Optimization and Controllability without Differentiability Assumptions

Abstract

Let $\mathcal{X}$ and $\mathcal{Y}$ be real normed vector spaces, $K \subset \mathcal{X}$ convex and compact, $C \subset \mathcal{Y}$ a convex body, $\mathcal{U} \subset K$, and $(\phi ,\Phi ):K \to \mathbb{R}^m \times \mathcal{Y}$ a function that can be appropriately approximated by functions $(\phi _i ,\Phi _i )$ whose compositions with linear maps of small finite-dimensional simplices are $C^1 $. We derive sufficient conditions for $\phi $ to be (locally) controllable on $\mathcal{U}$ subject to the restriction $\Phi (u) \in C$, and obtain, as a corollary, corresponding necessary conditions for a related restricted minimum.
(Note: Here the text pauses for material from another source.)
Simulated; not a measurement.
{"formula": "KNO2", "space_group": "Cm", "property": "lattice thermal conductivity", "of": {"temperature_K": 600}, "method": {"name": "the phonons' Boltzmann equation with three-phonon, four-phonon and isotope scattering, and wave-like tunnelling between branches, on forces from r²SCAN", "program": "The DFT code, phono3py 4.13 and FourPhonon 1.3, with our own scripts for the force constants", "known_error": "In our tests near 300 K, some in PBEsol, crystals that were too anharmonic for this method or had imaginary modes came out at 0.3 to 4 times the measured value."}, "notes": ["The crystal is taken as perfectly ordered, and any mixing of its elements on one kind of site, as in a solid solution, would usually lower the conductivity, and greatly if their masses differ widely.", "Wavevectors q are in the reciprocal axes of the conventional cell.", "The remaining notes are on the crystal's structure and ground state.", "The gap in r²SCAN is typically 20 to 30% too narrow, by our tests."], "caution": "Some of these results are doubtful; see the notes after them.", "values": {"conductivity_W_per_m_K": null}, "structure": {"cell": {"a": 6.912, "b": 5.713, "c": 4.098, "beta": 116.6}, "sites": [["K", "2a", 0, 0, 0], ["N", "2a", 0.479, 0, 0.4173], ["O", "4b", 0.0757, 0.3143, 0.566]], "relaxed_in": "r²SCAN", "starting_structure": "a calculated one from the Materials Project"}, "ground_state": {"method": "r²SCAN", "program": "dft", "energy_above_hull_meV_per_atom": 16, "magnetic_order": "none"}, "notes_on_the_results": {"notes": ["The conductivity isn't settled, since at 600 K the calculated widths of its phonons are on average 94.6% of their frequencies, counting none as over 100%, and we trust this perturbation theory only up to 8%. Without four-phonon scattering, whose calculated rates are unsure once they are so high, the mean width would be 15.4%. The fitted force constants give no imaginary phonon.", "The solution itself came to 2.53 W/(m K), as a mean over directions. That and the figures below may be far off, and count as no values. In our tests, crystals that were too anharmonic mostly came out at 0.4 to 0.9 times their measured conductivities, but CuI at 4 times. The force constants were fitted to the forces in 250 randomly displaced supercells, with Born charges found by perturbation theory with r²SCAN.", "By direction, the solution came to 0.65 W/(m K) along a, 5.70 along b and 0.44 along c, and its principal values are 0.05, 1.85 and 5.70. The lowest lies 28° from c.", "The heat capacity is 2.02 MJ/(m³ K). In displacements as large as classical thermal motion's, the cubic forces are 29% of the harmonic ones. The strongest bonds set that figure, which says little of a loosely held atom. Over all the modes, most of which carry little heat, the phonons' widths are on average 94.6% of their frequencies, and would be 15.4% without four-phonon scattering. Four-phonon collisions make 92% of the scattering of those that carry the heat.", "Half of the heat is carried by phonons below 40 cm⁻¹, and nine tenths below 113, in a spectrum that reaches 1357 and whose widest gap runs from 231 to 822. Half is carried by free paths of over 0.16 nm, in modes that hold 0.72% of the heat capacity. Half is carried by phonons that are faster than 2.9 km/s, and half by those that live longer than 0.06 ps. These medians follow whichever modes still carry the heat, so more scattering can raise them. Those figures are of the mean over directions. In the worst one, half of the heat is carried by modes that hold 0.70% of the heat capacity, and the carriers' velocities have a median component that way of 1.5 km/s, and their lifetimes a median of 0.04 ps. In the best, those are 0.82%, 2.0 km/s and 0.03 ps.", "By frequency, in steps of 20 cm⁻¹ from zero, the shares of the heat are 22, 28, 23, 12, 3, 3, 3 and 2%, with 5% above 160. By branch, counted from the lowest at each wavevector, the first 6 carry 17, 43, 28, 3, 3 and 1%, and the other 6 together 5%.", "These are the 8 modes with the largest shares of the heat on this mesh of 3,978 wavevectors, each with its number of equivalent wavevectors, its frequency, speed and lifetime, and their joint share: branch 2 at q = (1/9, 1/13, −1/17), ×4, 14 cm⁻¹, 3.9 km/s, 0.60 ps, 4.7%; branch 2 at q = (1/9, 0, −1/17), ×2, 12 cm⁻¹, 4.2 km/s, 0.78 ps, 4.6%; branch 3 at q = (1/9, 0, 0), ×2, 27 cm⁻¹, 4.6 km/s, 0.47 ps, 3.2%; branch 2 at q = (0, 1/13, 1/17), ×4, 14 cm⁻¹, 3.4 km/s, 0.45 ps, 2.6%; branch 3 at q = (1/9, 1/13, 0), ×4, 29 cm⁻¹, 4.0 km/s, 0.29 ps, 2.5%; branch 3 at q = (0, 1/13, 0), ×2, 19 cm⁻¹, 4.1 km/s, 0.36 ps, 1.5%; branch 3 at q = (2/9, 1/13, −1/17), ×4, 40 cm⁻¹, 4.4 km/s, 0.18 ps, 1.4%; branch 3 at q = (0, 0, 1/17), ×2, 20 cm⁻¹, 3.7 km/s, 0.31 ps, 1.3%. The modes nearest Γ also stand for the longer waves that the mesh misses, so their shares, and those of the lowest frequencies, depend on the mesh. The four-phonon rates are sampled at random, so the lifetime and share of a mode that is scattered mostly that way can be far off.", "It would be the same with one isotope of each element, and the same by relaxation times, which treat every collision as resisting the flow. Tunnelling between modes gives 99% of it, or 2.5 W/(m K), which is left out of the shares of the heat above. In grains of 100 nm, whose walls scatter every phonon, it is 2.53 W/(m K), or 100% as much. That includes 2.5 W/(m K) of tunnelling, which was calculated again with the walls' scattering added to the modes' widths. Of the heat in those grains, tunnelling aside, half is carried below 41 cm⁻¹ and nine tenths below 113, and the lowest three branches carry 88%. With tunnelling, the conductivity within such a grain is 0.65 W/(m K) along a, 5.70 along b and 0.44 along c. Tunnelling isn't calculated again for the mean value with one isotope of each element, but is held at 2.5 W/(m K). No value is given without four-phonon scattering, since it came out over three times as high or unphysical, as can happen where a mode has almost no three-phonon decay on the mesh.", "By the fitted force constants, the lowest optical mode at Γ is 91 cm⁻¹, with 66% of its kinetic energy on O, 18% on N and 16% on K; and the lowest mode of the waves that double the cell, at q = (1/2, 1/2, 0), is 25 cm⁻¹, moving the atoms mostly along c, with 52% of its kinetic energy on K and 42% on O. Under 40 cm⁻¹ the fit can be off by tens of cm⁻¹, and can hide a weak instability. A mode can be low because its atoms are heavy, so these shares needn't show which atom is held most loosely.", "At 600 K its phonons are strongly damped. Heat then also shifts their frequencies, which is left out, and can change the value by a third or more. The widths and the four-phonon share may be too high, and the conductivity too low, since the crystal has stiff bonds, with phonons up to 1357 cm⁻¹, and where such bonds swing, as in a molecular ion, this method can overstate four-phonon scattering.", "A separate calculation of its harmonic spectrum, by frozen waves, found no imaginary mode at its own wavevectors."]}, "run_times": {"this_property": ["Drawing of randomly displaced supercells: 1 s on 4 vCPUs (Intel Xeon).", "r²SCAN single point, 254 runs: from 5 s (16 atoms, 12 k-points) to 15 s (32 atoms, 12 k-points) on 4 vCPUs (AMD EPYC), summing to 35 min.", "r²SCAN DFPT permittivity and Born charges with their ground state (4 atoms, 120 k-points, further k-points of its own for the field's response): 11 s on 4 vCPUs (AMD EPYC).", "phono3py and FourPhonon, phonon Boltzmann transport with three-phonon scattering and randomly sampled four-phonon processes, after a fit of force constants to given forces (4 atoms, 3,978 three-phonon q-points): 7.7 min on 16 vCPUs (AMD EPYC).", "Together these used 4.4 vCPU-hours."]}}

These conditions are formulated in terms of directional derivate containers which are a type of set-valued “derivatives” of $(\phi ,\Phi )$, and they improve on and extend previously obtained results. They are used elsewhere to obtain new conditions for controllability and restricted minimum in nonsmooth optimal control problems defined by differential or functional-integral equations with isoperimetric and unilateral restrictions and involving either relaxed or original controls.